Mesh magic: The Future of Marketing
| web2.0Stuart MacDonald talks with Steve Rubel of Edelman and
Micropersuasion.com. I slipped into the session just in time to hear a
few of the questions. Here's what I've heard:
Q: I have an issue with your take on character blogs. Sorry, but you're portraying character blogs as a negative thing, but you're endorsing feeding branded messaging to bloggers to put out in the world. How is that different?
It's very different. In the Walmart example, here is a resource for you, you can do whatever you want with it. A character blog is a controlled message. It puts up a big shield between you and your audience. It says to me as the consumer that people don't want to talk to me as humans. I think character blogs – I'm sorry – they shield people from their audience.
Q: b5media. I hear where you're coming from, I really do. I think Tris' point is valid. You're creating entertainment, value for the users. I don't think that you need to say that the character is a human person. The character is the character. I think that if Darth Vader blogged, everyone would read it. (Applause.)
Let's just try it, let's see how it works. Traditional PR is in the same situation: how to demonstrate in a marketing revenue way the validity and value of PR. What I think is going to be really interesting is to see lots of people try lots of things and starting to get data. Don't be afraid to fail. This feels like 1996, generally speaking, with regards to online as this shiny thing in the sky. We're so earlydays into this that I don't think anybody has the answers. Put yourself three years down the track and looking back…
I think it's heading toward a shift. I think social networks is huge. I think that dealing with sites like YouTube… There are going to be sites like YouTube that are going to come up and be huge and then fade away, like Friendster. I think there'll be an overall shift or a new budget for creating (?..).
What's the message to agencies?
Step 1. Know where your people hang out. Know where your customers are hanging out. Where on Myspace that is, what blogs they're reading.
Step 2. Develop the infrastructure to develop a conversation. Figure out how to listen to that conversation. Everyone's gotta do that.
Step 3. Engage the audience in dialogue. Walmart example. We're engaging in dialogue with the audience.
Step 4. Empower the audience. What do they want to achieve, and how can we help them do it?
Q: I think that the uestions about character blogs show something important. They're entertaining, but they don't engage.
I'll probably get myself in more trouble if I talk about character blogs. Maybe I can jump in. I think that what's happening with this sort of thing – I talk, you listen, but call it a blog? … Make a podcast instead. I think “I talk, you listen” still happens, but the more real “I talk, you talk” is, the better.
Q: Blogging – truth in advertising?
Blogging is going to force companies to be more open and honest. The bloggers are the best fact-checking machine in the universe. It's very easy to smell something a mile away now. If it's high interest, they'll know.
Three years from now, is it going to be possible for a consumer-facing marketing organization to control the blogs?
I don't think it's ever possible.
Q: Posting various opinions on discussion forums.
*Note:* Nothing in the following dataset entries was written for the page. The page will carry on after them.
| compound | space group | case | functional | remark | result |
|---|---|---|---|---|---|
| double perovskite Ba2CoReO6 | - | Cd atom occupying a Co lattice site, on 1 of 4 sublattice sites | r2SCAN | not the ground state | a-axis length 8.147 Å; average distance from the dopant site to its 6 nearest neighbors 2.193 Å; atomic volume change ΔΩ/Ω_0 2.823 % |
| Hf2Si | I4/mcm | Na atom occupying a Si lattice site, on 1 of 8 sublattice sites | r2SCAN | - | a-axis length 6.577 Å; c 5.253 Å; average distance from the dopant site to its 10 nearest neighbors 2.854 Å; atomic volume change ΔΩ/Ω_0 2.208 % |
| BaTiO3 | C2221 | Ni atom occupying a Ti lattice site (site 1 of 2), on 1 of 6 sublattice sites | PBEsol | - | a-axis length 5.656 Å; cell length b 9.798 Å; c 13.76 Å; average distance from the dopant site to its 6 nearest neighbors 1.923 Å; atomic volume change ΔΩ/Ω_0 -2.380 % |
| Sc8BiSb5 | I-4 | As atom occupying a Sb lattice site (site 1 of 2), on 1 of 10 sublattice sites | r2SCAN | - | a-axis length 8.678 Å; c 8.714 Å; average distance from the dopant site to its 8 nearest neighbors 2.889 Å; atomic volume change ΔΩ/Ω_0 -1.386 % |
| BeZn3O4 | Pmn21 | In atom occupying a Zn lattice site (site 1 of 2), on 1 of 12 sublattice sites | r2SCAN | - | a-axis length 6.231 Å; cell length b 5.389 Å; c 5.054 Å; average distance from the dopant site to its 4 nearest neighbors 2.121 Å; atomic volume change ΔΩ/Ω_0 2.729 % |
| TaMoS4 | Pmma | - | r2SCAN+D3(BJ) | - | a-axis length 12.20 Å; cell length b 3.258 Å; c 5.648 Å; density ρ 5.992 g/cm3; mean NN distance 2.422 Å; mean separation ⟨d⟩ between molybdenum and its 6 closest neighbors 2.419 Å |
| MgLa2GeO6 | R-3 | Te atom occupying a Mg lattice site, on 1 of 4 sublattice sites | HSE06 | - | a-axis length 5.671 Å; c 13.15 Å; average distance from the dopant site to its 6 nearest neighbors 2.326 Å; atomic volume change ΔΩ/Ω_0 4.598 % |
| TaCo2Ga | Fm-3m | Zr atom occupying a Ta lattice site, on 1 of 8 sublattice sites | PBEsol | - | a-axis length 5.892 Å; average distance from the dopant site to its 8 nearest neighbors 2.605 Å; atomic volume change ΔΩ/Ω_0 0.693 % |
| Sr9In3O2 | P-3m1 | Ba atom occupying a Sr lattice site (12-fold site), on 1 of 18 sublattice sites | r2SCAN | - | a-axis length 7.501 Å; c 9.194 Å; average distance from the dopant site to its 2 nearest neighbors 2.809 Å; atomic volume change ΔΩ/Ω_0 1.229 % |
| Sc2NbZn | P4/mmm | - | r2SCAN | - | a-axis length 3.124 Å; c 8.000 Å; density ρ 5.278 g/cm3; mean NN distance 2.936 Å; smallest interatomic separation 2.891 Å |
| Na2UO4 | Pbam | Mg substituting for Na, 1 in 8 | PBEsol | - | a-axis length 5.572 Å; cell length b 9.843 Å; c 3.477 Å; average distance from the dopant site to its 7 nearest neighbors 2.318 Å; atomic volume change ΔΩ/Ω_0 -1.612 % |
| LuWO4 | P2/c | Nb atom occupying a W lattice site, on 1 of 4 sublattice sites | r2SCAN | - | a-axis length 5.050 Å; cell length b 5.456 Å; c 5.181 Å; average distance from the dopant site to its 6 nearest neighbors 2.028 Å; atomic volume change ΔΩ/Ω_0 0.139 % |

Fe$_{2}$FrCl$_{8}$ [C2/m] by r2SCAN+U+rVV10 -> DOS at the Fermi level (SOC included) 0.15 per eV per atom
Bi$_{3}$Rh$_{4}$Sr$_{2}$Sb [P$\bar{4}$m2] by r²SCAN -> DOS at the Fermi level (SOC included) 0.54 per eV per atom
Al$_{2}$Zn$_{2}$Au$_{7}$ [Imm2] by r²SCAN -> DOS at the Fermi level (SOC included) 0.24 per eV per atom
SnRh$_{2}$BaSb [P4/nmm] by r²SCAN -> DOS at the Fermi level (SOC included) 0.76 per eV per atom
Al$_{2}$GaIr$_{2}$NiHf$_{3}$ [Amm2] by r²SCAN -> DOS at the Fermi level (SOC included) 0.23 per eV per atom
Au$_{2}$NiLa$_{6}$ [P2$_{1}$/c] by r²SCAN -> DOS at the Fermi level (SOC included) 1.07 per eV per atom
TiPd2Au [Pmmn] by r²SCAN -> DOS at the Fermi level (SOC included) 0.51 per eV per atom
Ba4PtAg3 [Pmm2] by r²SCAN -> DOS at the Fermi level (SOC included) 0.71 per eV per atom
Au$_{2}$Pd$_{5}$Sc [Pbam] by r²SCAN -> DOS at the Fermi level (SOC included) 0.28 per eV per atom
Sc2Pt2In [Immm] by r²SCAN -> DOS at the Fermi level (SOC included) 0.46 per eV per atom
Pt$_{9}$La$_{2}$Sr [R$\bar{3}$m] by r²SCAN -> DOS at the Fermi level (SOC included) 0.70 per eV per atom
La6RuIr2Au [R3] by r²SCAN -> DOS at the Fermi level (SOC included) 0.69 per eV per atom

Computed values

Task: estimate the SevenNet-l3i5 (machine-learned potential) result for CsRbHCl [R3m, no. 160] (remark: without LO-TO splitting).
Answer: highest-frequency Γ mode without LO–TO splitting 564 1/cm

Task: estimate the SG4 result for Cs2SrSn2Se4 [C2/m] (remark: without LO-TO splitting).
Answer: highest-frequency Γ mode without LO–TO splitting 203 1/cm

Task: estimate the PET-OMat-S (machine-learned potential) result for Zr2Co2Al [P4/mbm] (remark: without LO-TO splitting).
Answer: highest-frequency Γ mode without LO–TO splitting 264 1/cm

Task: estimate the PET-OMat-S (machine-learned potential) result for Ti5Sb3 [I4/mcm, no. 140] (remark: without LO-TO splitting).
Answer: highest-frequency Γ mode without LO–TO splitting 296 1/cm

Task: estimate the PET-OMat-S (machine-learned potential) result for TiRuRhZn [F-43m, no. 216] (remark: without LO-TO splitting).
Answer: highest-frequency Γ mode without LO–TO splitting 209 1/cm

Task: estimate the MACE-MPA-0 (machine-learned potential) result for KNaCu2Te2 [P-3m1, no. 164] (remark: without LO-TO splitting).
Answer: highest-frequency Γ mode without LO–TO splitting 177 1/cm

Task: estimate the PBEsol result for Ba3In4Ge2 [C2/m, no. 12] (remark: without LO-TO splitting).
Answer: highest-frequency Γ mode without LO–TO splitting 167 1/cm

Task: estimate the SevenNet-0 (machine-learned potential) result for KIBr2 [R-3m, no. 166] (remark: without LO-TO splitting).
Answer: highest-frequency Γ mode without LO–TO splitting 158 1/cm

Q: What does PBEsol give for RhSbO4 [P2_1/c, no. 14] (remark: without LO-TO splitting)?
A: The highest-frequency Γ mode without LO–TO splitting is 708 1/cm.

Task: estimate the PET-OMat-S (machine-learned potential) result for CoPt4Pd [P4/mmm, no. 123] (remark: without LO-TO splitting).
Answer: highest-frequency Γ mode without LO–TO splitting 232 1/cm

Task: estimate the PET-OMat-S (machine-learned potential) result for Ti3Au4 [I4/mmm, no. 139] (remark: without LO-TO splitting).
Answer: highest-frequency Γ mode without LO–TO splitting 278 1/cm

Task: estimate the PBEsol result for Pb3Sn2SeTe4 [Imm2, no. 44] (remark: without LO-TO splitting).
Answer: highest-frequency Γ mode without LO–TO splitting 125 1/cm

In3AlNSb3 in No. 25 | AM05 | theoretical energy gap 0.00 eV
stishovite (silica) in No. 136 | hybrid DFT (HSE06) | theoretical energy gap 7.79 eV; vs experiment: optical gap 8.75 eV (single crystal, 290 K, optical absorption threshold)
ordered Hf0.2Zr0.8N in No. 71, at 4 GPa | DFT-PBEsol | theoretical energy gap 0.00 eV
RhCo in No. 187, +2% biaxial strain in the (0001) plane | DFT-PBEsol | theoretical energy gap 0.00 eV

{"compound": "Rb3NaAg2As2", "space_group": "Pm", "method": "hybrid DFT (HSE06)", "calculated direct band gap [eV]": 1.67, "calculated band gap with SOC [eV]": 1.45}
{"compound": "RhAs2", "space_group": "P21/c", "expt.": "optical gap = 1.15 eV (300 K, direct), optical gap = 1.15 eV (powder, 298 K, diffuse reflectance)", "method": "hybrid DFT (HSE06)", "calculated direct band gap [eV]": 0.76, "calculated band gap with SOC [eV]": 0.69}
We ran PBEsol on Mo2Cr3Fe (R-3m, rhombohedral) (pressurized to 12 GPa) and found that its volume per atom is 11.9 A^3/atom. We ran rVV10 on ordered Cd0.4Zn0.6Te (I-4m2, tetragonal) and found that its theoretical E_gap is 0.52 eV. Experiment gives Cd0.4Zn0.6Te (alloy, zinc blende, F-43m) an optical gap of 1.7 eV (film, direct; thermally evaporated, annealed at 400 C in Ar, UV-VIS-NIR spectroscopy).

Crystal	Space group	Method	Result	expt.
monoclinic Mg1 S4 Zn3	C2	HSE06 hybrid DFT	theoretical least direct gap 2.96 eV	Zn0.75Mg0.25S (alloy, P63mc): band gap 3.95 eV (film, 300 K, optical transmission)
orthorhombic O3 Ti2(010) surface	Fddd	r2SCAN meta-GGA	surface energy 1.0 J/m2	-
trigonal O6 Pb2 Ti1	P321	r2SCAN+rVV10	density 8.28 g/cm³; energy above competing phases 21 meV/atom; cohesive energy 4.93 eV/atom	-
monoclinic Ba1 Fe2 O6 Ti1	Cm	r2SCAN+U	density 5.48 g/cm³; energy above competing phases 31 meV/atom	-
Mn2SnGe	P-6m2	r2SCAN meta-GGA	magnetic moment 1.6 μB/atom	-
tetragonal Pt5 Ti3	P4$_2$/mmc	the learned potential PET-MAD, at its own relaxed structure and not DFT's	volume in a learned potential, at its own relaxed structure 15.30 Å³ per atom; formation energy in a learned potential, at its own relaxed structures -0.946 eV per atom; energy above rivals in a learned potential, at its own relaxed structures 75 meV per atom	Pt5 Ti3 (Ibam): volume 15.21 Å³/atom (diffraction)
triclinic Nb2 O5 Zr1	P-1	r2SCAN meta-GGA	density 5.43 g/cm³; energy above competing phases 39 meV/atom; cohesive energy 7.08 eV/atom	-
monoclinic N2 O7 Ti1	P2$_1$/m	r2SCAN+U+rVV10	volume 12 Å³/atom	-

Compound	System	Method	Remark	O Bader charge (one atom, 2.8 Å from the defect center) [e]	Si Bader charge (one atom, 2.9 Å from the defect center) [e]	O Bader charge (one atom, 3.1 Å from the defect center) [e]	O Bader charge (one atom, 3.2 Å from the defect center) [e]	O Bader charge (one atom, 3.3 Å from the defect center) [e]	O Bader charge (one atom, 3.4 Å from the defect center) [e]
low quartz (silica)	missing O atom adjacent to a missing O atom, q = 0	r²SCAN	the vacancy's electrons may be shared out unevenly	-1.62	2.42	-1.62	-1.62	-1.62	-1.62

Simulation summary

Compound; Symmetry; Theory; Calculated E_g [eV]
Cs4PdIBr; I212121; HSE; 1.61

Simulation summary

compound & space group & functional & bulk modulus K [GPa] \\
\hline
tetragonal BaLa$_2$Sc$_2$O$_7$ & No. 139 & r²SCAN & 147 \\
monoclinic Ba$_3$OSe$_2$ & No. 15 & r2SCAN+rVV10 & 38 \\
cubic holmium tin oxide & No. 227 & r²SCAN & 183 \\
Lu2MnCo2 & Immm & r²SCAN & 92 \\
hexagonal ordered Ta$_{1.5}$Nb$_{0.5}$S$_3$ & No. 182 & r²SCAN & 109 \\
PbSnS2 & P21/m & r2SCAN+rVV10 & 35 \\
tetragonal Ca$_2$CuO$_2$Br$_2$ & No. 139 & r2SCAN+rVV10 & 45 \\
monoclinic Zr$_2$Ni$_7$ & No. 12 & r²SCAN & 197 \\
famatinite Cu3SbS4 & I-42m & r2SCAN+rVV10 & 81 \\
monoclinic PbHg$_2$I$_6$ & No. 12 & r2SCAN+rVV10 & 13 \\
orthorhombic Ba$_2$CdAs$_2$ & No. 36 & r²SCAN & 38 \\
orthorhombic Mg$_{15}$Hf$_{48}$SnN$_{16}$ & No. 42 & r²SCAN & 125 \\
inverse trirutile Cr2WO6 & P42/mnm & r2SCAN+U & 233 \\
rhombohedral Sc$_5$Hf$_3$N$_8$ & No. 166 & r²SCAN & 237 \\
tetragonal Hf$_3$Si & No. 86 & r2SCAN+rVV10 & 136 \\
DyPt3Si2 & C2/m & r²SCAN & 180 \\
tyrrellite (CuCo$_2$Se$_4$) & - & r²SCAN & 102 \\
CeRuAsN & P4/nmm & r²SCAN & 101 \\
orthorhombic Nb$_{15}$CoB$_{16}$ & No. 35 & r²SCAN & 265 \\
Bi8MoAs7S24 & P1 & r2SCAN+rVV10 & 25 \\
B2 MnNi & - & r²SCAN & 151 \\
tetragonal Cr$_3$GeN & No. 113 & r²SCAN & 126 \\
Ba3Sb2O8 & R-3m & r²SCAN & 73 \\
cubic ordered In$_{0.75}$Ga$_{0.25}$Bi & No. 215 & r2SCAN+rVV10 & 23 \\
VFe2Be & Fm-3m & r²SCAN & 219 \\
orthorhombic Pd$_5$Al$_2$Si & No. 55 & DFT-LDA & 193 \\
hexagonal TiIrCu & No. 194 & r²SCAN & 228 \\
monoclinic K$_7$Al$_2$Sb$_5$ & No. 11 & r2SCAN+rVV10 & 22 \\
trigonal Bi$_4$CdSe$_7$ & No. 164 & r2SCAN+rVV10 & 37 \\
monoclinic SrLa$_8$Ir$_5$ & No. 12 & r²SCAN & 40 \\
tetragonal LaCo$_2$As$_2$ & No. 139 & r²SCAN & 101 \\
orthorhombic CaNb$_2$O$_4$ & No. 57 & r²SCAN & 167 \\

First-principles data

tetragonal ordered Ga0.6Al0.4As (space group I-4m2), (100)-oriented surface, thickness t = 6.0 Å; r²SCAN; electron affinity 4.85 eV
First-principles data

Task: estimate the DFT (r2SCAN) result for Ca2Al3Si(11-23) surface (R-3m, No. 166).
Answer: E_surf 0.99 J/m²

Task: estimate the r2SCAN+rVV10 result for SiPN3(1 1 0) surface (Pmn21, No. 31).
Answer: E_surf 1.50 J/m²

Task: estimate the DFT (r2SCAN) result for HfVMo(0 1 3) surface (Imma, No. 74).
Answer: E_surf 2.63 J/m²

Q: What does DFT (r2SCAN) give for Sc3Co8Sn(01-15) surface (R3m, No. 160)?
A: The E_surf is 1.91 J/m².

Calculated properties

| crystal | space group | functional | formation energy [eV per atom] |
|---|---|---|---|
| Mg12S22Se | P3, trigonal | DFT-HSE06 | -1.04 |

First-principles data

Crystal  Symmetry  Case  Method  Remark  Result  experiment
Mn2SeSO8  Amm2  spins ferromagnetic  rSCAN  -  highest spin moment of any atom 4.476 Bohr magnetons  -
ScGaAlN3  I4mm  -  MACE-MPA-0 (machine-learned potential)  -  lowest zone-center optical phonon frequency (negative if imaginary) -107.5 cm-1  -
Ga2PAs  No. 156  fixed Al2PAs cell  GGA-PBEsol  -  hole effective mass mh* harmonically averaged over directions 0.152 m_0  -
Li2BiAsF12  P-1  -  SevenNet-l3i5 (machine-learned potential)  -  Hill-averaged shear modulus GH 12.96 GPa; VRH-averaged elastic modulus E 30.65 GPa; Poisson's ratio νH in the Hill approximation 0.182; aggregate compressional wave velocity VP 2.914 km s⁻¹; speed of sound (shear waves, polycrystal) 1.816 km s⁻¹; Debye temperature derived from elastic moduli 247.9 K  -
HfSiO4  F-43m  -  HSE  doubtful: the step to a band edge, which was taken from another method's bands, may not hold here  calculated minimum vertical band gap 7.214 eV  -
B2 TiRu  -  pressure: 3 GPa  GGA-PBEsol  -  lattice parameter along the a axis 3.032 Å; density 8.874 g/cm³; nearest-neighbor distance averaged over all atoms 2.626 Å; shortest Ru–X distance (X in the first shell) 2.626 Å; longest Ru–X distance (X = first-shell neighbor) 2.626 Å; volumetric change -1.248 %  TiRu (B2, Pm-3m) at ambient pressure: a = 3.067 Å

Gathered huge following all over the world, started charging… Public companies came to me and started asking if I could write about them. My response was that I will if I write whatever I want to write about. They don't have any control over the message. What was great was that when the mass audience started following me, they knew I was being paid and I was still being as objective as possible. Didn't skip a beat. I see blogs in the same way.
I think corporations have moved into the neighborhood, and that people are comfortable as long as it moves the community forward.